Commvault today made available a preview of Data Rooms, a secure environment that enables data science teams to more easily access backup data that organizations have already stored.

Additionally, Commvault has made available a private preview of a conversational interface to its data protection that it is enabling via an instance of a Model Context Protocol (MCP) server it has added to its platform to make data more accessible to artificial intelligence (AI) applications and agents. Expected to be generally available in the Spring of 2026, that same MCP server also enables Commvault to centrally apply governance policies to limit access to that data as well.

Both these initiatives are part of a broader company effort to make the massive volumes of data that have already been classified relevant for data science teams, says Tim Zonca, vice president of portfolio marketing for Commvault. Rather than having to manually classify all that data themselves, data science teams can leverage the classifications that Commvault automatically applies as it backs up data, he adds. “The data classifiers are already built in,” says Zonca.

Most data science teams have been, to varying degrees, relying on extract, transform and load (ETL) tools to load massive amounts of data into AI models. However, much of that same data is likely to have already been loaded into a data protection platform. Commvault is now making a case for using those platforms to streamline data engineering workflows using a capability it plans to make generally available this winter.

Data science teams can, for example, locate and prepare data directly from backup repositories residing in the cloud or an on-premises IT environment.
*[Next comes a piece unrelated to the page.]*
Properties predicted by machine learning (not calculations)

According to ML-RPBE, the (100) surface of LaMg2Bi2 (space group Cmcm) has an E<sub>ads</sub>(H) from RPBE of -0.35 eV.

Data sets can then be safely shared and exported using role-based access controls (RBAC), with classification, sensitivity tagging, and audit trails automatically applied.

It’s not clear how closely data science teams are working with IT professionals who manage backup and recovery processes, but the less time they spend prepping data, the more time there should be to train AI models. One of the primary reasons that building AI models is challenging is that the amount of time spent manually aggregating and classifying data is substantial.

Of course, not every data set that might be needed is going to reside in a data protection platform, but it should be relatively simple for data science teams to inventory that data as part of any effort to streamline data engineering workflows.

Each organization will need to determine for itself just how feasible it might be to leverage existing data protection platforms to build AI models faster. The one certain thing is that many of the data engineering tasks that are today performed by data science teams could be assigned to IT teams that have a long history of working with ETL tools to move and classify data.

In fact, it’s arguable that data science teams, rather than engaging in manually moving data, should at this point already be relying on internal IT teams to manage data on their behalf. The only reason why they might not, after all, is simply because nobody may have ever thought to ask.